Surveying with single frequency measurement is called "static" mode GPS surveying. Some single frequency systems can collect data in static or Kinematics mode, but the rate of data collection cannot be compared to that produced by dual frequency systems. If the single-frequency unit loses its signal when operating in kinematic mode, it takes some time to re-initialize before survey work can begin again.

GPS Dual frequency system requires post-processing when operating in static or "fast static" mode. In Real Time Kinematics (RTK) GPS, the positional data are displayed and recorded immediately. Sub-centimeters to millimeter level accuracies (both horizontal and vertical) are obtainable with both single and dual frequency technologies. To obtain latitude, longitude, and elevation for new point, both systems need to occupy a number of existing established points. Considerable skill, training, and expertise are required to operate either type of system effectively.

The idea GPS all-differential positioning techniques are to correct bias errors at one location with estimated bias errors at a known position. A reference receiver, or base station, computes corrections for each satellite signal for all satellites in view. GPS receivers require software that can apply individual pseudo-range corrections for each Space Vehicle (SV) prior to computing a position solution.

1.1 Literature Review
Real-Time Kinematics (RTK) GPS is now widely used for surveying and other precise positioning applications. The classical RTK technique requires that GPS data be transmitted from a single reference receiver to one or more roving units.
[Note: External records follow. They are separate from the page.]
DFT results

We ran r²SCAN+rVV10 on PtTiS2Se2 (P-3m1, no. 164) and found that its Hill shear modulus is 24.36 GPa, its aggregate Young's modulus Y (VRH) is 60.67 GPa, its stiffness matrix element C11 is 137.9 GPa, its stiffness matrix element C12 is 41.36 GPa, its stiffness matrix element C13 is 18.90 GPa and its stiffness matrix element C33 is 29.27 GPa.

When ZrAg2Cl6 (R-3, no. 148) is calculated with PET-MAD-S 1.6+D3(BJ) (machine-learned potential), the Hill shear modulus is 6.98 GPa, the aggregate Young's modulus Y (VRH) is 18.85 GPa, the stiffness matrix element C11 is 30.66 GPa, the stiffness matrix element C12 is 18.28 GPa, the stiffness matrix element C13 is 14.68 GPa and the stiffness matrix element C33 is 33.29 GPa.

We ran MEAM (force field) on Pd5V (Cmmm, no. 65) and found that its Hill shear modulus is 59.62 GPa, its aggregate Young's modulus Y (VRH) is 163.6 GPa, its polycrystalline Poisson's ratio ν (Hill average) is 0.372, its polycrystalline longitudinal sound velocity is 5.136 km s⁻¹, its shear sound speed (polycrystalline) is 2.320 km s⁻¹ and its elastic Debye temperature θD is 318.9 K.

When SnMgO2 (I4mm, no. 107) is calculated with LDA, the Hill shear modulus is 23.02 GPa, the aggregate Young's modulus Y (VRH) is 61.99 GPa, the stiffness matrix element C11 is 113.5 GPa, the stiffness matrix element C12 is 104.0 GPa and the stiffness matrix element C13 is 30.55 GPa.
Q: What does DFT (r2SCAN) give for Pb3(AsO4)2 (P21/c)?
A: The mean phonon frequency (Pb) is 71 cm-1, the mean phonon frequency (As) is 319 cm-1 and the mean phonon frequency (O) is 407 cm-1.

Task: estimate the r²SCAN+rVV10 result for Bi2OSe2 (P4/nmm).
Answer: mean phonon frequency (Bi) 81 cm-1, mean phonon frequency (O) 330 cm-1 and mean phonon frequency (Se) 118 cm-1

Q: What does DFT (r2SCAN) give for BiCu2O4 (I41/a)?
A: The mean phonon frequency is 312 cm-1, the Debye temperature of the mean phonon frequency is 598 K, the widest phonon gap is 0 cm-1, the zero point energy is 58.0 meV/atom and the isochoric specific heat at 298 K is 0.352 J/(g K).

Q: What does DFT (r2SCAN) give for K3ScSi2O7 (P63/mmc)?
A: The mean phonon frequency (K) is 146 cm-1, the mean phonon frequency (Sc) is 284 cm-1, the mean phonon frequency (Si) is 596 cm-1 and the mean phonon frequency (O) is 456 cm-1.

Q: What does DFT (r2SCAN) give for RbLi6(BO3)2F (Pnma)?
A: The mean phonon frequency (Rb) is 71 cm-1, the mean phonon frequency (Li) is 444 cm-1, the mean phonon frequency (B) is 902 cm-1, the mean phonon frequency (O) is 471 cm-1 and the mean phonon frequency (F) is 216 cm-1.

Q: What does DFT (r2SCAN) give for ZnAl2Se2S2 (C2)?
A: The mean phonon frequency (Zn) is 143 cm-1, the mean phonon frequency (Al) is 324 cm-1, the mean phonon frequency (Se) is 155 cm-1 and the mean phonon frequency (S) is 259 cm-1.

Q: What does DFT (r2SCAN) give for Ni5Al3 (Cmmm)?
A: The mean phonon frequency (Ni) is 198 cm-1 and the mean phonon frequency (Al) is 311 cm-1.

Task: estimate the r²SCAN+rVV10 result for CaCl2-type calcium bromide.
Answer: mean phonon frequency (Ca) 174 cm-1 and mean phonon frequency (Br) 91 cm-1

{"formula": "F2GaH5N2", "sg": "Aem2", "xc": "r²SCAN+rVV10", "formation energy from the elements [eV/atom]": -1.10}
{"formula": "C7Hf2Sc6", "sg": "Fm-3m", "xc": "r²SCAN", "magnetization M [μB/atom]": 0.00}
{"formula": "Ni2Pd7Sc2Zn7", "sg": "Cmmm", "xc": "r²SCAN", "formation energy from the elements [eV/atom]": -0.59}
{"formula": "CaGe3Pr", "sg": "Cmcm", "case": "(101) surface", "xc": "r²SCAN", "surface formation energy [J m-2]": 0.63}
{"formula": "cubic OSZr", "xc": "HSE06", "theoretical lowest direct bandgap [eV]": 4.24, "theoretical electronic band gap E_g with SOC included [eV]": 3.49}
{"formula": "Na2HfMoO6", "sg": "P21/c", "case": "neutral O vacancy, O-rich", "xc": "r²SCAN", "ΔE_f [eV]": 3.82}
{"formula": "antiperovskite AuORb3", "sg": "Pm-3m", "xc": "r²SCAN", "theoretical band gap [eV]": 0.29}
{"formula": "H2O5Zr2", "sg": "P21/c", "xc": "HSE06", "theoretical band gap [eV]": 5.59}
{"formula": "InLa4RbTe4", "sg": "C2/m", "xc": "r²SCAN+rVV10", "formation energy from the elements [eV/atom]": -1.54}
{"formula": "BeNa2O2", "sg": "Ibam", "xc": "r²SCAN", "magnetization M [μB/atom]": 0.00}
{"formula": "Mo18Nb3S47Tc4", "sg": "P3", "case": "(0001) surface", "xc": "r²SCAN+rVV10", "surface formation energy [J m-2]": 0.20}
{"formula": "Ca4HfTi3O12", "sg": "P21/c", "xc": "HSE06", "formation energy from the elements [eV/atom]": -3.31}
{"formula": "As2GaNb5", "sg": "I4/mcm", "xc": "r²SCAN", "crystal density [g/cm^3]": 8.58, "decomposition energy (negative if stable) [meV atom⁻¹]": -3, "cohesive energy [eV/atom]": 5.69, "electronic density of states at the Fermi level N(E_F) [per eV per atom]": 0.45}
{"formula": "LiBa2Sr4CuZnSc4O10Te4", "sg": "C222", "xc": "r²SCAN", "bulk modulus B_0 [GPa]": 80}
{"formula": "In4Se3", "sg": "Pnnm", "xc": "r²SCAN+rVV10", "crystal density [g/cm^3]": 5.96, "decomposition energy (negative if stable) [meV atom⁻¹]": 9, "cohesive energy [eV/atom]": 3.22}
{"formula": "AsCa2Ge2LaMg2O12", "sg": "I41/acd", "xc": "PBE0", "formation energy from the elements [eV/atom]": -2.53}
{"formula": "MgSe5Zn4", "sg": "I-4m2", "xc": "r²SCAN+rVV10", "magnetization M [μB/atom]": 0.00}
{"formula": "Hf6N28Na6Ta15", "sg": "P-3", "xc": "r²SCAN", "formation energy from the elements [eV/atom]": -1.24}
{"formula": "Al3Sb3Te2Zn2", "sg": "Cmc21", "xc": "DD-r²SCANH with spin-orbit coupling", "theoretical band gap [eV]": 1.90}
{"formula": "O3SeSr", "sg": "P21/c", "case": "(10-1) surface", "xc": "band alignment in G0W0 (on r²SCAN's bands)", "E_vac − E_VBM (G0W0, lowest-energy surface) [eV]": 7.67, "electron affinity χ of the lowest-energy surface from G_0W_0 [eV]": 0.49}
{"formula": "Hf7N6Pt2", "sg": "P-3m1", "xc": "r²SCAN", "bulk modulus B_0 [GPa]": 240}
{"formula": "Sn4Y5", "sg": "Pnma", "xc": "PBEsol", "mean atomic volume [Å^3/atom]": 27.2}
{"formula": "O5RbTi2Tl", "sg": "C2/m", "xc": "r²SCAN", "shear modulus of elasticity [GPa]": 26, "modulus of elasticity [GPa]": 69}
{"formula": "GeMg2Se4", "sg": "Pnma", "xc": "the study of doping limits (r²SCAN, against HSE06's band edges)", "n-type Fermi-level limit below E_C [eV]": 0.32, "Fermi-level limit for hole doping, measured upward from the top of the valence band [eV]": 0.16}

Algorithms in the mobile unit combine the reference station data with measurements from the roving receiver to resolve the integer ambiguity required to calculate precise ranges from the GPS carrier phase measurements. The process of ambiguity resolution is often referred to as "initialization".

RTK can provide centimeter position accuracy, but the accuracy and reliability of the standard RTK solution decreases with increasing distance from the reference station. This limitation on the distance between the roving GPS receiver and the RTK base station is due to the systematic effects of ephemeris, tropospheric and ionospheric errors (Wübbena, et al.,1996).

These systematic errors result in reduced accuracy and increasing initialization time as the distance between base and rover increases. This phenomenon is becoming increasingly evident as we approach a maximum in the cycle of solar activity.

1.2 Limitations of Classical RTK Surveying
The restriction in range of classical RTK is due not only to the systematic errors described above but also, in many cases, to the range of available radio telemetry solutions. In practice this means that a temporary RTK base station must be established close to the work area, often at a location that does not provide any physical security or continuous power supply. Each time such a temporary reference station is established there is an opportunity to introduce an error in the reference station co-ordinates that will be transferred into the position calculated by the rover RTK receiver. Such an error can easily go undetected when using a single base station. In addition to the potential for introducing errors, productivity of the surveyor is lost each time the base station has to be set up at different reference station.